Virgin Money (VMUK) struck a somewhat sombre tone when it released its full-year figures in November. The nominally favourable backdrop provided by rising interest rates had been clouded by persistent inflation and squeezed lending margins. The digital bank did placate shareholders with a £150mn share buyback, but it also prudently set aside another £309mn in expectation of a sizeable increase in loan defaults. Unduly pessimistic, perhaps, but we shall see.
The provision added ballast to the view that 14 successive rate hikes by the Bank of England (BoE) were finally dampening aggregate demand in the economy. This year, policymakers may have taken note of Begbies Traynor’s (BEG) recent Red Flag Alert for Q4 2023, which showed that 47,477 companies were in acute financial distress at the end of the year.
Admittedly, the BoE’s Monetary Policy Committee (MPC) has been in an invidious position as it has been attempting to keep a lid on prices without tipping the economy into a prolonged period of stagflation. Central bankers rarely get any sympathy for their handling of the economy, but it was an impossible balancing act. UK inflation remains well above the 2 per cent target rate, which is why a retracement in borrowing costs has yet to begin: last week, the MPC voted by a majority of six to three to maintain the existing rate.
Oddly enough, just as Begbies Traynor was hoisting the red flag, it was revealed that the S&P Global purchasing managers’ index (PMI) for January came in at 52.9, up by 80 basis points from the prior month and in advance of initial projections (readings above 50 points denote expansion in the economy). The improvement was particularly noticeable in the all-important services sector, which accounts for 81 per cent of total UK economic output.

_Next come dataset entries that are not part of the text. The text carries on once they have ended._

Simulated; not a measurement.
{"formula": "C12H16N4O6S", "space_group": "P2_1", "property": "electric field gradients and quadrupole couplings", "method": {"name": "r²SCAN+rVV10", "program": "dft", "known_error": "In our tests on 74 crystals, 83 quadrupole couplings of various elements lay typically 10% from the measured ones, and within 25% four times in five, though small ones can be far off."}, "notes": ["The gradients are for atoms at rest. Vzz is the tensor's principal value of largest size. A coupling is the size of eQVzz/h, for the isotope's tabulated quadrupole moment Q (Stone, IAEA, INDC(NDS)-0833, 2021). A site's number counts its element's sites in the structure's order.", "Our tests had no ²H, and no ¹⁴N in a molecule. Where water or a CH₃, NH₃ or NH₄ group turns, a measured coupling is an average, and can be far smaller.", "The remaining notes are on the crystal's structure and ground state.", "In a crystal of molecules, the gap in r²SCAN+rVV10 was typically 35 to 45% narrower than by G₀W₀ in our tests."], "caution": "Some of these results are doubtful; see the notes after them.", "values": {"sites": {"C1": {"Vzz_1e21_V_per_m2": 3.01, "asymmetry": 0.49}, "C2": {"Vzz_1e21_V_per_m2": 3.7, "asymmetry": 0.41}, "C3": {"Vzz_1e21_V_per_m2": 3.41, "asymmetry": 0.24}, "C4": {"Vzz_1e21_V_per_m2": -1.88, "asymmetry": 0.48}, "C5": {"Vzz_1e21_V_per_m2": 3.24, "asymmetry": 0.48}, "C6": {"Vzz_1e21_V_per_m2": -1.99, "asymmetry": 0.11}, "C7": {"Vzz_1e21_V_per_m2": 3.91, "asymmetry": 0.23}, "C8": {"Vzz_1e21_V_per_m2": -2.83, "asymmetry": 0.77}, "C9": {"Vzz_1e21_V_per_m2": -3.72, "asymmetry": 0.77}, "C10": {"Vzz_1e21_V_per_m2": 4.04, "asymmetry": 0.15}, "C11": {"Vzz_1e21_V_per_m2": -0.91, "asymmetry": 0.69}, "C12": {"Vzz_1e21_V_per_m2": -2.91, "asymmetry": 0.11}, "H1": {"Vzz_1e21_V_per_m2": 2.74, "asymmetry": 0.04, "isotope": "2H", "quadrupole_coupling_size_MHz": 0.189, "highest_NQR_line_MHz": 0.144}, "H2": {"Vzz_1e21_V_per_m2": 3.11, "asymmetry": 0.19, "isotope": "2H", "quadrupole_coupling_size_MHz": 0.215, "highest_NQR_line_MHz": 0.171}, "H3": {"Vzz_1e21_V_per_m2": 3.16, "asymmetry": 0.16, "isotope": "2H", "quadrupole_coupling_size_MHz": 0.219, "highest_NQR_line_MHz": 0.173}, "H4": {"Vzz_1e21_V_per_m2": 2.59, "asymmetry": 0.08, "isotope": "2H", "quadrupole_coupling_size_MHz": 0.179, "highest_NQR_line_MHz": 0.138}, "H5": {"Vzz_1e21_V_per_m2": 3.62, "asymmetry": 0.14, "isotope": "2H", "quadrupole_coupling_size_MHz": 0.25, "highest_NQR_line_MHz": 0.196}, "H6": {"Vzz_1e21_V_per_m2": 2.67, "asymmetry": 0.06, "isotope": "2H", "quadrupole_coupling_size_MHz": 0.185, "highest_NQR_line_MHz": 0.141}, "H7": {"Vzz_1e21_V_per_m2": 2.72, "asymmetry": 0.07, "isotope": "2H", "quadrupole_coupling_size_MHz": 0.188, "highest_NQR_line_MHz": 0.144}, "H8": {"Vzz_1e21_V_per_m2": 2.61, "asymmetry": 0.06, "isotope": "2H", "quadrupole_coupling_size_MHz": 0.18, "highest_NQR_line_MHz": 0.138}, "H9": {"Vzz_1e21_V_per_m2": 2.69, "asymmetry": 0.07, "isotope": "2H", "quadrupole_coupling_size_MHz": 0.186, "highest_NQR_line_MHz": 0.143}, "H10": {"Vzz_1e21_V_per_m2": 2.69, "asymmetry": 0.02, "isotope": "2H", "quadrupole_coupling_size_MHz": 0.186, "highest_NQR_line_MHz": 0.14}, "H11": {"Vzz_1e21_V_per_m2": 2.44, "asymmetry": 0.06, "isotope": "2H", "quadrupole_coupling_size_MHz": 0.168, "highest_NQR_line_MHz": 0.129}, "H12": {"Vzz_1e21_V_per_m2": 2.58, "asymmetry": 0.06, "isotope": "2H", "quadrupole_coupling_size_MHz": 0.179, "highest_NQR_line_MHz": 0.137}, "H13": {"Vzz_1e21_V_per_m2": 3.57, "asymmetry": 0.12, "isotope": "2H", "quadrupole_coupling_size_MHz": 0.247, "highest_NQR_line_MHz": 0.193}, "H14": {"Vzz_1e21_V_per_m2": 2.59, "asymmetry": 0.07, "isotope": "2H", "quadrupole_coupling_size_MHz": 0.179, "highest_NQR_line_MHz": 0.137}, "H15": {"Vzz_1e21_V_per_m2": 2.71, "asymmetry": 0.11, "isotope": "2H", "quadrupole_coupling_size_MHz": 0.188, "highest_NQR_line_MHz": 0.146}, "H16": {"Vzz_1e21_V_per_m2": 3.56, "asymmetry": 0.12, "isotope": "2H", "quadrupole_coupling_size_MHz": 0.246, "highest_NQR_line_MHz": 0.192}, "O1": {"Vzz_1e21_V_per_m2": -16.2, "asymmetry": 0.91, "isotope": "17O", "quadrupole_coupling_size_MHz": 10.0, "highest_NQR_line_MHz": 2.68}, "O2": {"Vzz_1e21_V_per_m2": -16.8, "asymmetry": 0.9, "isotope": "17O", "quadrupole_coupling_size_MHz": 10.4, "highest_NQR_line_MHz": 2.8}, "O3": {"Vzz_1e21_V_per_m2": 16.2, "asymmetry": 0.9, "isotope": "17O", "quadrupole_coupling_size_MHz": 10.0, "highest_NQR_line_MHz": 2.7}, "O4": {"Vzz_1e21_V_per_m2": -13.3, "asymmetry": 0.54, "isotope": "17O", "quadrupole_coupling_size_MHz": 8.21, "highest_NQR_line_MHz": 2.34}, "O5": {"Vzz_1e21_V_per_m2": -18.4, "asymmetry": 0.95, "isotope": "17O", "quadrupole_coupling_size_MHz": 11.4, "highest_NQR_line_MHz": 3.03}, "O6": {"Vzz_1e21_V_per_m2": -13.3, "asymmetry": 0.85, "isotope": "17O", "quadrupole_coupling_size_MHz": 8.21, "highest_NQR_line_MHz": 2.23}, "N1": {"Vzz_1e21_V_per_m2": -6.54, "asymmetry": 0.67, "Vzz_axis": "at 56° to its shortest bond (to C)", "isotope": "14N", "quadrupole_coupling_size_MHz": 3.23, "highest_NQR_line_MHz": 2.97}, "N2": {"Vzz_1e21_V_per_m2": -6.4, "asymmetry": 0.14, "Vzz_axis": "at 88° to its shortest bond (to C)", "isotope": "14N", "quadrupole_coupling_size_MHz": 3.16, "highest_NQR_line_MHz": 2.48}, "N3": {"Vzz_1e21_V_per_m2": -5.81, "asymmetry": 0.21, "Vzz_axis": "at 88° to its shortest bond (to C)", "isotope": "14N", "quadrupole_coupling_size_MHz": 2.87, "highest_NQR_line_MHz": 2.3}, "N4": {"Vzz_1e21_V_per_m2": -7.68, "asymmetry": 0.14, "Vzz_axis": "at 49° to its shortest bond (to C)", "isotope": "14N", "quadrupole_coupling_size_MHz": 3.8, "highest_NQR_line_MHz": 2.98}, "S": {"Vzz_1e21_V_per_m2": -22.6, "asymmetry": 0.82, "isotope": "33S", "quadrupole_coupling_size_MHz": 37.9, "highest_NQR_line_MHz": 21.0}}}, "structure": {"cell": {"a": 4.865, "b": 21.516, "c": 6.654, "beta": 103.14}, "sites": [["C", "2a", 0.0121, 0, 0.3436], ["C", "2a", 0.0118, 0.2262, 0.1189], ["C", "2a", 0.0171, 0.5673, 0.7355], ["C", "2a", 0.0638, 0.3352, 0.0642], ["C", "2a", 0.0649, 0.7544, 0.6916], ["C", "2a", 0.2669, 0.3738, 0.8265], ["C", "2a", 0.2548, 0.5625, 0.122], ["C", "2a", 0.2911, 0.2619, 0.8708], ["C", "2a", 0.298, 0.4818, 0.6818], ["C", "2a", 0.2913, 0.5659, 0.9028], ["C", "2a", 0.3617, 0.3164, 0.7729], ["C", "2a", 0.495, 0.3825, 0.5788], ["H", "2a", 0.1111, 0.2512, 0.4422], ["H", "2a", 0.1495, 0.1263, 0.476], ["H", "2a", 0.0776, 0.0054, 0.6465], ["H", "2a", 0.1029, 0.9724, 0.2369], ["H", "2a", 0.142, 0.4733, 0.0996], ["H", "2a", 0.1632, 0.0802, 0.2009], ["H", "2a", 0.1672, 0.1895, 0.1629], ["H", "2a", 0.1731, 0.7083, 0.9914], ["H", "2a", 0.1512, 0.6048, 0.1586], ["H", "2a", 0.2528, 0.7337, 0.6569], ["H", "2a", 0.3785, 0.4977, 0.5492], ["H", "2a", 0.4197, 0.6069, 0.8873], ["H", "2a", 0.3537, 0.6408, 0.5122], ["H", "2a", 0.4627, 0.5589, 0.2276], ["H", "2a", 0.4132, 0.9064, 0.5328], ["H", "2a", 0.4814, 0.1817, 0.6214], ["O", "2a", 0.0411, 0.6087, 0.5745], ["O", "2a", 0.0783, 0.5121, 0.1503], ["O", "2a", 0.1797, 0.9919, 0.5421], ["O", "2a", 0.3457, 0.207, 0.8395], ["O", "2a", 0.4417, 0.5103, 0.8672], ["O", "2a", 0.4669, 0.161, 0.4885], ["N", "2a", 0.1275, 0.386, 0.9756], ["N", "2a", 0.1356, 0.2762, 0.0184], ["N", "2a", 0.3522, 0.4159, 0.6987], ["N", "2a", 0.507, 0.3228, 0.619], ["S", "2a", 0.1343, 0.8364, 0.7494]], "relaxed_in": "r²SCAN+rVV10", "starting_structure": "a measured one from the Crystallography Open Database"}, "ground_state": {"method": "r²SCAN+rVV10", "program": "dft", "energy_above_hull_meV_per_atom": 217, "magnetic_order": "none"}, "notes_on_the_results": {"notes": ["By Löwdin's projections, N1's p orbital along the axis of Vzz holds 1.55 electrons, and the two across it 1.21 each on average; N2's p orbital along the axis of Vzz holds 1.50 electrons, and the two across it 1.19 each on average; N4's p orbital along the axis of Vzz holds 1.58 electrons, and the two across it 1.17 each on average. These counts move charge from anions to cations, so they compare only between sites with like neighbours, and to about 0.03 electron. In our tests such counts followed large changes of a gradient, but not always those of about 10%.", "Where the asymmetry is near 1, Vzz's sign and axis say little.", "The remaining notes are on the crystal's structure and ground state.", "Its volume ends 7% smaller than in the measured structure from which it began. The calculation leaves out thermal and zero-point expansion."]}, "run_times": {"this_property": ["r²SCAN+rVV10 single point with electric field gradients (78 atoms, 56 k-points): 35 s on 16 vCPUs (AMD EPYC).", "r²SCAN+rVV10 single point (78 atoms, 56 k-points): 1.8 min on 16 vCPUs (Intel Xeon).", "Together these used 37 vCPU-minutes."]}}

°C": "etching; a dose converts or removes nearly all of the main solid within reach, so the amounts may depend on that assumed depth"}, "°C": [100, 150, 200, 250, 300, 350, 400], "Ti in a cycle": [-0.011, -0.016, -0.16, -1.8, -7.5, -7.5, -7.5], "Al in a cycle": [-0.011, -0.016, -0.16, -1.8, -7.5, -7.5, -7.5], "Ti from the precursor alone": [0, -0.0082, -0.052, "etches all within reach", "etches all within reach", "etches all within reach", "etches all within reach"], "still_changing_in_the_last_cycle": "50 to 75 °C", "at_175_°C_where_the_cycles_give_no_growth": {"left_on_each_nm2": {"AlCl*": 1.0, "Al*": 0.44}}}, "rev-vdW-DF2, if every adsorbate crowds every other": {"50 to 75 °C": "no growth of TiAl, with solid AlF3 favoured", "100 to 250 °C": "no growth of TiAl", "275 to 300 °C": "etching", "325 to 650 °C": "etching; a dose converts or removes nearly all of the main solid within reach, so the amounts may depend on that assumed depth"}, "rev-vdW-DF2, if a metal atom can join or leave the film with one halogen, as at a kink": {"50 to 125 °C": "no growth of TiAl, with solid AlF3 favoured", "150 to 225 °C": "no growth of TiAl", "250 °C": "etching", "275 to 650 °C": "etching; a dose converts or removes nearly all of the main solid within reach, so the amounts may depend on that assumed depth"}}, "one_simulated_cycle": {"about": "Cycle 3 of rev-vdW-DF2's simulation at 400 °C, on each nm². Only the largest amounts are given.", "doses": [{"dose": "TiF4", "gases_given_off_less_taken_up": {"TiF3(g)": 19, "TiF4(g)": -16, "AlClF2(g)": 2.3, "AlF(g)": 1.5, "TiCl4(g)": 0.41, "AlF3(g)": 0.21, "AlCl2F(g)": 0.15}, "left_after_its_purge": {"TiCl2*": 0.95, "TiF4*": 0.19, "F*": 0.14, "H*": 0.13, "Al*": 0.08}, "change_in_solids": {"TiAl(s)": -4.7, "TiAl2(s)": 0.14, "Al3Ti(s)": 0.027}}, {"dose": "AlCl3", "gases_given_off_less_taken_up": {"AlCl(g)": 16, "AlCl3(g)": -14, "TiCl4(g)": 4.2, "AlCl2F(g)": 0.97, "[AlCl3]2(g)": -0.15, "AlHCl2(g)": 0.13}, "left_after_its_purge": {"Cl*": 8.8}, "change_in_solids": {"TiAl(s)": -2.8, "TiAl2(s)": -0.14, "Al3Ti(s)": -0.027}}, {"dose": "H2", "gases_given_off_less_taken_up": {"HCl(g)": 2.4, "H2(g)": -1.3}, "left_after_its_purge": {"Cl*": 6.5, "H*": 0.15}, "change_in_solids": {}}]}, "simulated_window_up_to_400_°C": {"rev-vdW-DF2": "none", "r²SCAN+rVV10": "none", "optB88-vdW": "none", "RPBE": "none", "agreement": "No functional has one.", "rev-vdW-DF2, if every adsorbate crowds every other": "none", "rev-vdW-DF2, if a metal atom can join or leave the film with one halogen, as at a kink": "none"}}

is 111 meV, and so the Huang–Rhys factor is 14. That makes the band 0.98 eV wide at half its height in the cold, and 0.99 eV at 300 K. The two states' parabolas cross 0.40 eV up, which is the classical barrier to capture without light. Any error in DD-RSH-CAM's gap passes into these energies. This capture is at the level (+3/+2), 3.13 eV above the valence-band top and 1.23 eV below the conduction-band bottom. That isn't among the levels above, since the state at a charge of +3 misses being stable by 0.39 eV where it comes nearest. In that state, with one unpaired electron and 52% of the atoms' spin on one Ti, it has 3 O at 1.29 Å."]}, "run_times": ["HSE06 single point, with a search for lower states, in our DFT code, 2 runs (60 to 61 atoms): 375 to 764 s each on 8 vCPUs (Intel Xeon).", "HSE06 relaxation, with a search for lower states, in our DFT code, 9 runs (60 to 61 atoms): 280 to 3,335 s each on 8 vCPUs (AMD EPYC, Intel Xeon).", "HSE06 band edges of the host in our DFT code (5 atoms): 8 s on 16 vCPUs (AMD EPYC).", "DD-RSH-CAM single point, with a search for lower states, in our DFT code, 2 runs (60 to 61 atoms): 703 to 1,163 s each on 8 vCPUs (Intel Xeon).", "DD-RSH-CAM relaxation, with a search for lower states, in our DFT code, 10 runs (60 to 61 atoms): 461 to 5,150 s each on 8 vCPUs (AMD EPYC, Intel Xeon).", "DD-RSH-CAM band edges of the host in our DFT code (5 atoms): 9 s on 16 vCPUs (AMD EPYC).", "HSE06 single point of a reference in our DFT code (4 atoms): 24 s on 8 vCPUs (AMD EPYC).", "r²SCAN single point, with a search for lower states, in our DFT code, 6 runs (60 to 61 atoms): 35 to 355 s each on 8 vCPUs (AMD EPYC, Intel Xeon).", "r²SCAN single point of a reference in our DFT code (4 atoms): 4 s on 8 vCPUs (AMD EPYC).", "G₀W₀ of the host in our DFT code (5 atoms): 9 s on 16 vCPUs (AMD EPYC).", "G₀W₀ of a doped supercell in our DFT code, 2 runs (61 atoms): 107 to 237 s each on 16 vCPUs (Intel Xeon)."]}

We’ve become all too familiar with conflicting signals on the economic front, but Virgin Money’s first-quarter update for FY2024 appears to support the PMI analysis. Margins have stabilised since its September year-end, and it detailed positive outcomes relating to new accounts, deposit rates and business lending.
You could argue that there are mixed messages in terms of the group’s unsecured lending. In monetary terms, this increased by 2.8 per cent through the quarter to £6.7bn, with growth in this corner of the market driven by credit card lending. It’s estimated that around 5.7mn low-income households have unsecured debt, and there can be little doubt that credit card liabilities have increased to meet regular household bills as opposed to discretionary spending. The Joseph Rowntree Foundation estimates that the annualised cost of financing the unsecured debt is around £3.9bn, or £680 per household on average, representing a 45 per cent increase on the financing costs seen before the BoE started cranking up the base rate.
Nonetheless, Virgin said that repayment rates have been stable, and management has “continued to observe customer behavioural activity outperforming our prudent assumptions across spend, repayment and retention, resulting in [effective interest rate] performance remaining persistently better than expected”. Credit card arrears have increased in line with expectations, but the group seems content with the quality of its loan book, even though the overall expected credit loss increased by 7 per cent from the final quarter of 2023 to £578mn.
On balance, management’s prudence seems justified given the still uncertain economic backdrop and its influence on consumer sentiment. It hasn’t shied away from rationalisation measures, warning of job losses and branch closures. The group’s average liquidity coverage ratio came in at 150 per cent, while the net stable funding ratio stood at 135 per cent over the same 12-month period. The group reduced its Term Funding Scheme liabilities by £1.2bn to £5.1bn, meaning that it has now repaid all its maturities due in 2024.
On review of Virgin’s update, you’re left with the impression that the group is holding its own on the back of “resilient credit card spending and robust business activity levels”. However, it does seem slightly counter-intuitive when set against Begbies Traynor’s revelations.
But statistics indicate that the aggregate gains from higher savings rates have outweighed the extra burden of debt interest. Indeed, Simon Pittaway, senior economist at the Resolution Foundation, notes that the scenario is “completely unprecedented in recent history: net interest income typically falls when rates rise”. The increase partially reflects a relatively slow pass-through to mortgage rates: it takes time before mortgagees are forced onto variable rates. We are likely to witness a more negative turn by the time the MPC starts chipping away at the base rate, at which point you should be loading up on suitable equities.